» **PROBLEM REQUIREMENTS**
Take the data that follows and return it exactly.

[THE INPUT]

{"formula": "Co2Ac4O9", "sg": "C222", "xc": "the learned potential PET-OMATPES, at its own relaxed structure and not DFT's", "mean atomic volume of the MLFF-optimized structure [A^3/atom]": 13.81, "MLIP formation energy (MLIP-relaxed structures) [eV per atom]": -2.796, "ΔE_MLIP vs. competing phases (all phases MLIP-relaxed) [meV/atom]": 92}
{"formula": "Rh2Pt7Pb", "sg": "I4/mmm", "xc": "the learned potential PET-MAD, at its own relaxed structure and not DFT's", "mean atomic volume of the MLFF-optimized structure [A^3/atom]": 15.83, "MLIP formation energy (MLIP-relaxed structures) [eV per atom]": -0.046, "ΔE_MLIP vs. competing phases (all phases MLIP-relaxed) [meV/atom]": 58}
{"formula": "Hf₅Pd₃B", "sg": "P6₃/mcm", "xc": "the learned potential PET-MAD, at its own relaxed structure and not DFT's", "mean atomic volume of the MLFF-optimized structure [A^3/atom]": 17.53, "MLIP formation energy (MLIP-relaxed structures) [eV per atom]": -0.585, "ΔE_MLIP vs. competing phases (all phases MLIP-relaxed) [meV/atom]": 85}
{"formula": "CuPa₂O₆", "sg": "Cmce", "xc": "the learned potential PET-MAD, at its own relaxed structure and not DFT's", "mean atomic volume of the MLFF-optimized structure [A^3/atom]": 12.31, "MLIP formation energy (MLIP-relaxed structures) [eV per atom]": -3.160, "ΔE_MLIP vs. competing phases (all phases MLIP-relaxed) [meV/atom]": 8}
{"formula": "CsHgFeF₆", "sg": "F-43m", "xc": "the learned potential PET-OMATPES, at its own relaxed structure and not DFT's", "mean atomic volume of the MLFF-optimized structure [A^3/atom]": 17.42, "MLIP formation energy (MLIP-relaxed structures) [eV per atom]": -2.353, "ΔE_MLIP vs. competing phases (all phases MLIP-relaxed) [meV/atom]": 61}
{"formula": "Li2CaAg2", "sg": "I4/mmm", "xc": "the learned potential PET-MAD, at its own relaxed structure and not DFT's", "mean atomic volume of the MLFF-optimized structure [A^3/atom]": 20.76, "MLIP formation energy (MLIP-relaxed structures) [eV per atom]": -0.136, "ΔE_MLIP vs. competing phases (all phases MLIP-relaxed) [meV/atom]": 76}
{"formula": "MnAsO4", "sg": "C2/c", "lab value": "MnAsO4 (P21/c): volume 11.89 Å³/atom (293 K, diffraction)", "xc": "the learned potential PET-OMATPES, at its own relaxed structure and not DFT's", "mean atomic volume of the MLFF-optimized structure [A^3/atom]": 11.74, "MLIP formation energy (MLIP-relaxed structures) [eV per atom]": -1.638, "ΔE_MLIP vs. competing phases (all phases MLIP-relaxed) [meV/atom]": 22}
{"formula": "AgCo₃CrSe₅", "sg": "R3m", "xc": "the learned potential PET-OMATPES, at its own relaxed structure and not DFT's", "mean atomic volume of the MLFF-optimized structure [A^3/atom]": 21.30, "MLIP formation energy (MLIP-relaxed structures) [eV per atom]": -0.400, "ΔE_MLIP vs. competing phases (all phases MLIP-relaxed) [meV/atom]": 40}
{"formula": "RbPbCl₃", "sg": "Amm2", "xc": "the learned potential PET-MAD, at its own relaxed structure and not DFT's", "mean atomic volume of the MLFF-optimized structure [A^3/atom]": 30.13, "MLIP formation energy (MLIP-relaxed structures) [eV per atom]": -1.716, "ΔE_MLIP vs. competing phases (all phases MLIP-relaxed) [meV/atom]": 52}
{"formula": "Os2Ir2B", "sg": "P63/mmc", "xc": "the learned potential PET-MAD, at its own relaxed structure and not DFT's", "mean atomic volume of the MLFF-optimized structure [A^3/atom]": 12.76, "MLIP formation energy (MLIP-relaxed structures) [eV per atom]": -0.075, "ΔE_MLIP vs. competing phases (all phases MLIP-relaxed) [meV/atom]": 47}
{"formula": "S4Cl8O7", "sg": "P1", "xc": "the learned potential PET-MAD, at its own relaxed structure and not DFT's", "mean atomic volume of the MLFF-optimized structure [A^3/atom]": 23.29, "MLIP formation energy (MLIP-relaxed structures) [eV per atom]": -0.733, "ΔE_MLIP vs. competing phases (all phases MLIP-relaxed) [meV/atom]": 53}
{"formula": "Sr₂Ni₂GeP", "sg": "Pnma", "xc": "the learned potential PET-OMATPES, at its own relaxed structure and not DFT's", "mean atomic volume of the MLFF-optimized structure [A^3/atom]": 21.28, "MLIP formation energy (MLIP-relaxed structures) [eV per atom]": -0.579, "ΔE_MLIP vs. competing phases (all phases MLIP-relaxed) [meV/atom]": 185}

[/THE INPUT]

» **REPLY**
{"formula": "Co2Ac4O9", "sg": "C222", "xc": "the learned potential PET-OMATPES, at its own relaxed structure and not DFT's", "mean atomic volume of the MLFF-optimized structure [A^3/atom]": 13.81, "MLIP formation energy (MLIP-relaxed structures) [eV per atom]": -2.796, "ΔE_MLIP vs. competing phases (all phases MLIP-relaxed) [meV/atom]": 92}
{"formula": "Rh2Pt7Pb", "sg": "I4/mmm", "xc": "the learned potential PET-MAD, at its own relaxed structure and not DFT's", "mean atomic volume of the MLFF-optimized structure [A^3/atom]": 15.83, "MLIP formation energy (MLIP-relaxed structures) [eV per atom]": -0.046, "ΔE_MLIP vs. competing phases (all phases MLIP-relaxed) [meV/atom]": 58}
{"formula": "Hf₅Pd₃B", "sg": "P6₃/mcm", "xc": "the learned potential PET-MAD, at its own relaxed structure and not DFT's", "mean atomic volume of the MLFF-optimized structure [A^3/atom]": 17.53, "MLIP formation energy (MLIP-relaxed structures) [eV per atom]": -0.585, "ΔE_MLIP vs. competing phases (all phases MLIP-relaxed) [meV/atom]": 85}
{"formula": "CuPa₂O₆", "sg": "Cmce", "xc": "the learned potential PET-MAD, at its own relaxed structure and not DFT's", "mean atomic volume of the MLFF-optimized structure [A^3/atom]": 12.31, "MLIP formation energy (MLIP-relaxed structures) [eV per atom]": -3.160, "ΔE_MLIP vs. competing phases (all phases MLIP-relaxed) [meV/atom]": 8}
{"formula": "CsHgFeF₆", "sg": "F-43m", "xc": "the learned potential PET-OMATPES, at its own relaxed structure and not DFT's", "mean atomic volume of the MLFF-optimized structure [A^3/atom]": 17.42, "MLIP formation energy (MLIP-relaxed structures) [eV per atom]": -2.353, "ΔE_MLIP vs. competing phases (all phases MLIP-relaxed) [meV/atom]": 61}
{"formula": "Li2CaAg2", "sg": "I4/mmm", "xc": "the learned potential PET-MAD, at its own relaxed structure and not DFT's", "mean atomic volume of the MLFF-optimized structure [A^3/atom]": 20.76, "MLIP formation energy (MLIP-relaxed structures) [eV per atom]": -0.136, "ΔE_MLIP vs. competing phases (all phases MLIP-relaxed) [meV/atom]": 76}
{"formula": "MnAsO4", "sg": "C2/c", "lab value": "MnAsO4 (P21/c): volume 11.89 Å³/atom (293 K, diffraction)", "xc": "the learned potential PET-OMATPES, at its own relaxed structure and not DFT's", "mean atomic volume of the MLFF-optimized structure [A^3/atom]": 11.74, "MLIP formation energy (MLIP-relaxed structures) [eV per atom]": -1.638, "ΔE_MLIP vs. competing phases (all phases MLIP-relaxed) [meV/atom]": 22}
{"formula": "AgCo₃CrSe₅", "sg": "R3m", "xc": "the learned potential PET-OMATPES, at its own relaxed structure and not DFT's", "mean atomic volume of the MLFF-optimized structure [A^3/atom]": 21.30, "MLIP formation energy (MLIP-relaxed structures) [eV per atom]": -0.400, "ΔE_MLIP vs. competing phases (all phases MLIP-relaxed) [meV/atom]": 40}
{"formula": "RbPbCl₃", "sg": "Amm2", "xc": "the learned potential PET-MAD, at its own relaxed structure and not DFT's", "mean atomic volume of the MLFF-optimized structure [A^3/atom]": 30.13, "MLIP formation energy (MLIP-relaxed structures) [eV per atom]": -1.716, "ΔE_MLIP vs. competing phases (all phases MLIP-relaxed) [meV/atom]": 52}
{"formula": "Os2Ir2B", "sg": "P63/mmc", "xc": "the learned potential PET-MAD, at its own relaxed structure and not DFT's", "mean atomic volume of the MLFF-optimized structure [A^3/atom]": 12.76, "MLIP formation energy (MLIP-relaxed structures) [eV per atom]": -0.075, "ΔE_MLIP vs. competing phases (all phases MLIP-relaxed) [meV/atom]": 47}
{"formula": "S4Cl8O7", "sg": "P1", "xc": "the learned potential PET-MAD, at its own relaxed structure and not DFT's", "mean atomic volume of the MLFF-optimized structure [A^3/atom]": 23.29, "MLIP formation energy (MLIP-relaxed structures) [eV per atom]": -0.733, "ΔE_MLIP vs. competing phases (all phases MLIP-relaxed) [meV/atom]": 53}
{"formula": "Sr₂Ni₂GeP", "sg": "Pnma", "xc": "the learned potential PET-OMATPES, at its own relaxed structure and not DFT's", "mean atomic volume of the MLFF-optimized structure [A^3/atom]": 21.28, "MLIP formation energy (MLIP-relaxed structures) [eV per atom]": -0.579, "ΔE_MLIP vs. competing phases (all phases MLIP-relaxed) [meV/atom]": 185}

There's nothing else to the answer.